Questions on the material:
1. List every person named in the text on political donors who own media outlets, in order of first appearance.
2. Does the text on political donors who own media outlets agree with each of these statements? Answer yes or no for each and quote the deciding words: (a) Adelson bought the Las Vegas Review-Journal in 2015; (b) Seymour gave Bloomberg a single paragraph; (c) Eychaner's main media business is radio.

Page text:
-------------------------

In a Nov. 6 Media Research Center post, Julia Seymour highlights a Los Angeles Times article about the top 12 political donors in the 2018 midterms, four of whom own media outlets. The top name on the list is a conservative, but Seymour gave him only a short paragraph:
Ranked at the top by that measure were Sheldon and Miriam Adelson who the paper labeled as “ultra-conservative,” are “Republican super-donors” who spent $113 million on the 2018 elections. LAT noted that Adelson purchased the Las Vegas Review-Journal in 2015.
Seymour didn’t mention that Adelson also owns several media outlets in Israel, which tend to serve as loyal backers of conservative Israeli Prime Minister Benjamin Netanyahu. And in the next paragraph, Seymour downplayed Adelson’s media holdings, calling the Review-Journal a mere “city paper” that’s “small potatoes” compared to the next person on the list, Michael Bloomberg.
Bloomberg got two paragraphs, with Seymour claiming without substantiation that Bloomberg’s media empire “often promotes the same liberal attitudes as Bloomberg himself, especially on climate change and gun control” — right after she cites a claim that Bloomberg’s media outlets publish 5,000 stories a day in 120 countries. Seymour did not say how many of those 5,000 items a day were “often” repeating Bloomberg’s “liberal attitudes.”
Further down was “Hillary Clinton supporter” Fred Eychaner, whose media outlets actually are small potatoes compared with even Adelson — he owns a couple of small radio stations in the Chicago area, but his main media business is in printing newspapers. He gave one-tenth the money that Adelson has.

-------------------------

Provided information:
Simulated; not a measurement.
{"formula": "Cu3P4S3Br3", "space_group": "Pnma", "property": "self-trapping of a carrier as a small polaron", "of": {"carrier": "hole"}, "method": {"name": "r²SCAN supercell at one k-point, searched from several distortions in PBEsol, with the carrier's self-interaction avoided by taking its energy from an orbital of the distorted, neutral cell and its forces from a run with a twentieth of it", "program": "VASP 6.6.1, with our DFT code for the permittivities", "known_error": "In 34 cases in oxides and halides, of which only three were free holes, it agreed with measurement on whether a carrier traps itself."}, "notes": ["A starting distortion around a single atom was calculated for Cu and Br, and for no other element.", "Only a few of the crystal's bonds and sites were distorted, so a trap elsewhere isn't ruled out.", "The remaining notes are on the crystal's structure and ground state.", "r²SCAN binds monovalent Cu in halides too weakly against divalent Cu and the metal, by 0.3 to 0.5 eV for each Cu atom in our tests against measurement. So it makes the real CuCl, CuBr and CuI unstable, and halides with less Cu too stable.", "r²SCAN puts Cu's and Ag's filled d levels too high, so such a compound's gap is typically 0.6 to 1.1 eV too narrow, and can close."], "values": {"trapping_energy_eV": 0.0}, "structure": {"cell": {"a": 18.899, "b": 9.852, "c": 6.611}, "sites": [["Cu", "4c", 0.1335, 0.25, -0.0224], ["Cu", "8d", 0.1843, 0.0172, 0.4688], ["P", "4c", 0.0232, 0.25, 0.8982], ["P", "4c", 0.3508, 0.25, 0.5622], ["P", "8d", 0.1147, 0.6345, 0.3373], ["S", "4c", 0.4415, 0.25, 0.3818], ["S", "8d", 0.0086, 0.5856, 0.2837], ["Br", "4c", 0.1566, 0.25, 0.3414], ["Br", "8d", 0.1959, 0.0488, 0.836]], "relaxed_in": "r²SCAN", "starting_structure": "a calculated one from the Materials Project"}, "ground_state": {"method": "r²SCAN", "program": "our DFT code", "energy_above_hull_meV_per_atom": 14, "magnetic_order": "none"}, "notes_on_the_results": {"notes": ["The supercell has 104 atoms, and its images lie 11.9 Å apart. In that cell, at one mean-value k-point, away from Γ, VASP relaxed six starting distortions with PBEsol, in which none bound the hole, and then the likeliest of them with r²SCAN. In r²SCAN, at that k-point, the undistorted cell's highest filled orbital is 69% on Cu, 21% on Br and 8% on P, counting only what lies within spheres about the atoms.", "No self-trapped hole was found. From the likeliest starting structure it spread too far to count as localised in both functionals, even when the forces that it exerts on the atoms were artificially increased. So the trapping energy is given as 0. A large polaron, wider than the cell, isn't ruled out."]}, "run_times": {"this_property": ["Our DFT code, r²SCAN single point (52 atoms, 8 k-points): 27 s on 4 vCPUs (AMD EPYC).", "Our DFT code, r²SCAN DFPT Γ-point phonons, permittivity and Born charges with their ground state (52 atoms, 12 k-points, further k-points of its own for the field's response): 5.8 min on 16 vCPUs (AMD EPYC)."]}}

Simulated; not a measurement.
{"formula": "Bi5Nb3O15", "space_group": "Pnc2", "property": "band gap", "method": {"name": "HSE06, without phonons or spin–orbit coupling, but for the values that name the coupling", "program": "dft", "known_error": "In our tests on 25 oxides of early transition metals to which it gave 2 to 4 eV, HSE06 missed the measured gap, mostly an edge of absorption, by 0.4 eV on average, and was usually too wide."}, "notes": ["The change that spin–orbit coupling makes to the gap is from HSE06 made self-consistent with it.", "Coordinates of k are in the reciprocal axes of the conventional cell.", "The remaining notes are on the crystal's structure and ground state.", "A crystal with this formula and space group has been made, but this one began from another, predicted structure, and needn't have the same arrangement of atoms."], "structure": {"cell": {"a": 21.429, "b": 5.459, "c": 5.53}, "sites": [["Bi", "2a", 0, 0, 0], ["Bi", "4c", 0.257, 0.0097, 0.0581], ["Bi", "4c", 0.3765, 0.5207, 1.0155], ["Nb", "2b", 0.5, 0, 0.0751], ["Nb", "4c", 0.1093, 0.0004, 0.5808], ["O", "2a", 0, 0, 0.6177], ["O", "4c", 0.0885, 0.2447, 0.8528], ["O", "4c", 0.0904, 0.7288, 0.3682], ["O", "4c", 0.1919, 0.0082, 0.5864], ["O", "4c", 0.3063, 0.7495, 0.3251], ["O", "4c", 0.3084, 0.2444, 0.3134], ["O", "4c", 0.4117, 0.5922, 0.6356], ["O", "4c", 0.4804, 0.2459, 0.3635]], "relaxed_in": "r²SCAN+rVV10", "starting_structure": "a calculated one from the Alexandria database"}, "values": {"band_gap_eV": 2.56, "gap_type": "direct", "valence_top_at": "Γ", "conduction_bottom_at": "Γ", "least_direct_gap_eV": 2.56, "band_gap_with_spin_orbit_eV": 2.67, "least_direct_gap_with_spin_orbit_eV": 2.67}, "ground_state": {"method": "r²SCAN+rVV10", "program": "dft", "energy_above_hull_meV_per_atom": 14, "band_gap_eV": 1.72, "band_gap_with_spin_orbit_eV": 1.81, "magnetic_order": "none"}, "notes_on_the_results": {"notes": ["The conduction bands are as low at the zone-boundary point k = (0.5, 0, 0), to within 0.01 eV."]}, "run_times": {"this_property": ["HSE06 single point with band energies (46 atoms, 18 k-points, bands at 7 k-points): 78 s on 32 vCPUs (AMD EPYC).", "HSE06 single point with band energies (46 atoms, 9 k-points, bands at 1 k-point): 48 s on 16 vCPUs (AMD EPYC).", "HSE06+SOC single point with band energies (46 atoms, 9 k-points, bands at 1 k-point): 3.9 min on 32 vCPUs (AMD EPYC).", "Together these used 3.0 vCPU-hours."]}}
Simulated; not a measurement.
{"formula": "Co5Ni4Pt", "space_group": "P1", "property": "plasma frequency and Fermi velocity", "method": {"name": "r²SCAN", "program": "The DFT code and BoltzTraP2 26.3.1", "known_error": "In our tests on 28 metals, its plasma frequencies missed the measured ones by 13% in the median and were mostly too high, most of all in the magnets Fe and FeSn, at 1.7 and 2.6 times the measured."}, "notes": ["BoltzTraP2 interpolated the bands from 2692 irreducible k-points. The sums over the Fermi surface are at 300 K, without spin–orbit coupling. The plasma frequency is Drude's, unscreened. All electrons are taken to have one mean free path λ, which isn't calculated. Correlations that make electrons heavier are left out.", "These are the figures of the magnetic order that is given, and can change much with that order.", "The remaining notes are on the crystal's structure and ground state.", "r²SCAN puts the magnetic metals Cr, Fe and Co too low in energy beside many of their compounds, so one that has been made can seem unstable, most of all where that element is among its competing phases.", "r²SCAN can give a metal moments that are too large, or that the real one lacks, and can choose the wrong order."], "values": {"plasma_frequency_eV": 5.36, "rms_fermi_velocity_1e5_m_per_s": 3.73, "resistivity_times_mean_free_path_1e-16_ohm_m2": 10.1, "lowest_plasma_frequency_eV": 5.13, "highest_plasma_frequency_eV": 5.55, "resistivity_times_mean_free_path_along_best_axis_1e-16_ohm_m2": 9.37, "resistivity_times_mean_free_path_along_worst_axis_1e-16_ohm_m2": 11.0, "spin_polarisation_of_current_percent": 76}, "structure": {"cell": {"a": 4.341, "b": 4.353, "c": 6.636, "alpha": 103.17, "beta": 108.72, "gamma": 99.33}, "sites": [["Co", "1a", 0, 0, 0], ["Co", "1a", 0.0116, 0.511, 0.5222], ["Co", "1a", 0.415, 0.7086, 0.9049], ["Co", "1a", 0.6035, 0.2931, 0.1016], ["Co", "1a", 0.8014, 0.4031, 0.8044], ["Ni", "1a", 0.2091, 0.1067, 0.7094], ["Ni", "1a", 0.416, 0.2169, 0.4181], ["Ni", "1a", 0.6166, 0.8126, 0.616], ["Ni", "1a", 0.8159, 0.9244, 0.3159], ["Pt", "1a", 0.2098, 0.6075, 0.211]], "relaxed_in": "r²SCAN", "starting_structure": "a calculated one from the Alexandria database"}, "ground_state": {"method": "r²SCAN", "program": "dft", "energy_above_hull_meV_per_atom": 45, "magnetic_order": "ferromagnetic"}, "notes_on_the_results": {"notes": ["The plasma frequency is 5.55 eV at 19° from b, 5.40 at 28° from the normal to the bc plane and 5.13 at 11° from [11−1], with a root mean square of 5.36.", "The resistivity times λ is 9.37 × 10⁻¹⁶ Ω m² at 20° from [1−10], 9.99 at 17° from [111] and 11.0 at 9° from [11−1], with a harmonic mean of 10.1.", "The mean plasma frequency is 5.03 eV for the majority spin and 1.86 eV for the minority spin, which add in squares. In these sums the two spins have 0.13 and 0.75 states per eV and atom, with root-mean-square velocities of 9.00 and 1.40 × 10⁵ m/s. With one relaxation time, the current's spin polarisation is 76%, in favour of the majority spin."]}, "run_times": {"this_property": ["r²SCAN single point with band energies, 14 runs (10 atoms, 960 k-points, spin-polarised): from 91 s to 2.3 min (both of those: bands at 337 k-points) on 16 vCPUs, summing to 28 min.", "BoltzTraP2, band interpolation and Boltzmann transport, 3 runs (10 atoms): from 56 s (16 bands, 338 irreducible k-points) to 85 s (18 bands, 2,692 irreducible k-points) on 4 vCPUs (AMD EPYC), summing to 3.3 min.", "Together these used 7.6 vCPU-hours."]}}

-------------------------

Task-by-task outputs:
1. Julia Seymour, Sheldon Adelson, Miriam Adelson, Benjamin Netanyahu, Michael Bloomberg, Hillary Clinton, Fred Eychaner

2.
(a) Yes: "Adelson purchased the Las Vegas Review-Journal in 2015"
(b) No: "Bloomberg got two paragraphs"
(c) No: "his main media business is in printing newspapers"